Activities:
**A.** According to the passage on food and eating together, what does being cooked for often register with people as?
**B.** Check these statements against the passage on food and eating together. For each one, answer yes if it agrees with the passage or no if it does not, and quote the words that decide it: (i) Fat shaming is rare in our culture. (ii) Eating well meets some of our most basic needs. (iii) Hurried, solitary meals make us miss social bonding.
**C.** Using the passage on food and eating together, explain in one to three sentences why it can help to create spaces where food is approached in a comfortable and relaxed way.

Document excerpt:
== Segment start ==
We live in a culture where fat shaming is normal, and where food is loaded with social and emotional messages for many people. However, food is essential to life, and as social creatures, food plays an important role (or can) in our interactions. Creating spaces where food can be approached in a comfortable and relaxed way, can really help improve happiness. Sharing nutritionally good food in easygoing company can be a source of great comfort, joy and pleasure. Being cooked for often registers with people as an expression of care. I’ve also heard many stories about older relatives who expressed love through food – and so long as that’s not your only expression, that’s fine.
Eating well takes care of some of our most basic needs. To eat well in a physically comfortable space as part of a community where you feel safe and welcome, answers a great many of our most basic needs. Taking the time to do this can be really powerful. When we feel under pressure to rush about, and eat solitary meals in a hurry, we miss out on a lot of good stuff, and we miss the social bonding that can happen around food.
== Segment end ==
Data extract:
== Segment start ==
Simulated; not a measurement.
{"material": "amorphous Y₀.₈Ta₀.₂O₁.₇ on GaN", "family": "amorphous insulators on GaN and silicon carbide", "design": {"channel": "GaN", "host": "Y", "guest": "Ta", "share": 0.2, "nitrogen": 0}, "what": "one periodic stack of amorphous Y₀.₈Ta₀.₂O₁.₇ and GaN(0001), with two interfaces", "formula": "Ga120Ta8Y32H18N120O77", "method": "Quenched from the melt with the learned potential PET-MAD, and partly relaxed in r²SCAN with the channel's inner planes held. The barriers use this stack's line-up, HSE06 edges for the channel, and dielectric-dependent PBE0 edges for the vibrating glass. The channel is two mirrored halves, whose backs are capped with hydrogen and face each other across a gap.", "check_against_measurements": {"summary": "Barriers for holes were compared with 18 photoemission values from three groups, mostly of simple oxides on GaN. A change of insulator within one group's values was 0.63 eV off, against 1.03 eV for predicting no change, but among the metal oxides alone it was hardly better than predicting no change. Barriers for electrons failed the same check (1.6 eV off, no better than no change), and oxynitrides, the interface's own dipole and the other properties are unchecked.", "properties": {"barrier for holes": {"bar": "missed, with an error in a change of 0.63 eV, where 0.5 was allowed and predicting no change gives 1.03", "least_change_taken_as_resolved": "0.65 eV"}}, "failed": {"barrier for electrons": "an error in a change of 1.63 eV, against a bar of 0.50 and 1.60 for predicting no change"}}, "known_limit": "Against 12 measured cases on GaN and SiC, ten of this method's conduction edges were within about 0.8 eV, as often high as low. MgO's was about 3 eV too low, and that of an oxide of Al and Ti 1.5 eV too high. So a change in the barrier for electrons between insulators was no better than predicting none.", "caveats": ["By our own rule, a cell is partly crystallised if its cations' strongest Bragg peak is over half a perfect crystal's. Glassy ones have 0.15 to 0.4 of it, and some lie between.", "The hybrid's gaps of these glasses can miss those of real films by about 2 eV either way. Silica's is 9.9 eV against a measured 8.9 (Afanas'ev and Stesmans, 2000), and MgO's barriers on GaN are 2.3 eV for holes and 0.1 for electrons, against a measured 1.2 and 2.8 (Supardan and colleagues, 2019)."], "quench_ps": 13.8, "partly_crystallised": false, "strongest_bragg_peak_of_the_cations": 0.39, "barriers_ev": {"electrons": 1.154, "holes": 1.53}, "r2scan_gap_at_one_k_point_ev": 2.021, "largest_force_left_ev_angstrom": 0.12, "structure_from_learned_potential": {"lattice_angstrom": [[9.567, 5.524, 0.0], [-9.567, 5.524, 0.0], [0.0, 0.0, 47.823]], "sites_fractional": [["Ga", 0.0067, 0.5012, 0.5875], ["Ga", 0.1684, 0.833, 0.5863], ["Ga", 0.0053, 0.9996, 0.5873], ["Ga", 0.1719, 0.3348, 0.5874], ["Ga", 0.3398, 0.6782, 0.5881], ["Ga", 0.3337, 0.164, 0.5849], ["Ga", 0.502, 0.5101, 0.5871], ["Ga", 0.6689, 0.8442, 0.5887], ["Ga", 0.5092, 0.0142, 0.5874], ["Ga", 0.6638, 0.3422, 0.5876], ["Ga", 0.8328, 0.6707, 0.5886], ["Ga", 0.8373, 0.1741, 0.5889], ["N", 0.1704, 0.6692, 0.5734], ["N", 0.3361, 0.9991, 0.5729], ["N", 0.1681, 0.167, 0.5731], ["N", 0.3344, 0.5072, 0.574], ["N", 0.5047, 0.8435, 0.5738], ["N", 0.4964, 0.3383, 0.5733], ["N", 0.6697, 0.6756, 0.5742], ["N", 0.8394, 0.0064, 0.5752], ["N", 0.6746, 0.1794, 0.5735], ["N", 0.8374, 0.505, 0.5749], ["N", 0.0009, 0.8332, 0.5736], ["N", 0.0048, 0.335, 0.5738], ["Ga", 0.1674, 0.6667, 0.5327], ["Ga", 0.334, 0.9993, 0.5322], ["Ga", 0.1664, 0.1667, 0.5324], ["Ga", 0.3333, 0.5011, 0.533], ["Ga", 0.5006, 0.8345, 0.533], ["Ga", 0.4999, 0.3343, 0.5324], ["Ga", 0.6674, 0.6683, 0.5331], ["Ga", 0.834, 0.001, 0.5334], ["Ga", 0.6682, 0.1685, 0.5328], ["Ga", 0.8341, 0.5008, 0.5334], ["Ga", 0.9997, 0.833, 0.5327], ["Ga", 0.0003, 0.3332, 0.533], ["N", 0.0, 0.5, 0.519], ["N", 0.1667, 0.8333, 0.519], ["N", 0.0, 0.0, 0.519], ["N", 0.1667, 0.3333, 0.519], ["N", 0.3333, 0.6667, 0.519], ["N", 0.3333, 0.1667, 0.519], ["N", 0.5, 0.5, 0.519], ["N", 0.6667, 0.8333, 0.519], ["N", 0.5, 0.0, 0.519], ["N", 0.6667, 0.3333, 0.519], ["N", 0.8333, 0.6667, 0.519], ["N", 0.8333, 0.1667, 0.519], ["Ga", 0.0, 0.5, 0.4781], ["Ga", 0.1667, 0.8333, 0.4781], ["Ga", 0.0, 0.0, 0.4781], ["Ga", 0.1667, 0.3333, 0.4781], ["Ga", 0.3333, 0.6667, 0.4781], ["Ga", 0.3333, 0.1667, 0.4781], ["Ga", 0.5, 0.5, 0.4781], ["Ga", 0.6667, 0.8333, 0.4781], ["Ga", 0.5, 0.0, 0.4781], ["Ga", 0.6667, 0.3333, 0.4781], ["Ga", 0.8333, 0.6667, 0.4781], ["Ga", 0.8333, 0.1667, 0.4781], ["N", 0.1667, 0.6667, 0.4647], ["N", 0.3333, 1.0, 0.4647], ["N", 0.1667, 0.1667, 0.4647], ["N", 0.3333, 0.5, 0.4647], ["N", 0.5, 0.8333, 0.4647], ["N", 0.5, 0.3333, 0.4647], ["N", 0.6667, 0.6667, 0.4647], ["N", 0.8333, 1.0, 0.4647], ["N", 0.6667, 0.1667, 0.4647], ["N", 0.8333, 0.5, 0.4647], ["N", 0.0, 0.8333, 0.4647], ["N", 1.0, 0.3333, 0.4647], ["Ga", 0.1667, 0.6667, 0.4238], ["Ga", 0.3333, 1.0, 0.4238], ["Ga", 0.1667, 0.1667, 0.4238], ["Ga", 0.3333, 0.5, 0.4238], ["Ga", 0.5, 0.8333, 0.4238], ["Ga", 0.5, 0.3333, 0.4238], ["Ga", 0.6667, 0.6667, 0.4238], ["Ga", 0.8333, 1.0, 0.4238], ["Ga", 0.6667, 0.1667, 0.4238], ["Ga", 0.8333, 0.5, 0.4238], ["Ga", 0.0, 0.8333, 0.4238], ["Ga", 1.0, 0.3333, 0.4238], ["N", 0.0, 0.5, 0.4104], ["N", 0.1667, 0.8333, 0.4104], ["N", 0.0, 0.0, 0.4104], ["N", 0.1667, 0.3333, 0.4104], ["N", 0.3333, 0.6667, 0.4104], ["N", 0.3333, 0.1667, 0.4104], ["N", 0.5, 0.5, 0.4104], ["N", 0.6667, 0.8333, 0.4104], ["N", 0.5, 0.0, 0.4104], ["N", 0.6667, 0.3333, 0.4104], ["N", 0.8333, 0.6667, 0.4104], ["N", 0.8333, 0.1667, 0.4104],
== Segment end ==
Answers for each item:
**A.** An expression of care.

**B.**
(i) No: "We live in a culture where fat shaming is normal".
(ii) Yes: "Eating well takes care of some of our most basic needs."
(iii) Yes: "When we feel under pressure to rush about, and eat solitary meals in a hurry, we miss out on a lot of good stuff, and we miss the social bonding that can happen around food."

**C.** Such spaces can really help improve happiness. Sharing nutritionally good food in easygoing company can be a source of great comfort, joy and pleasure.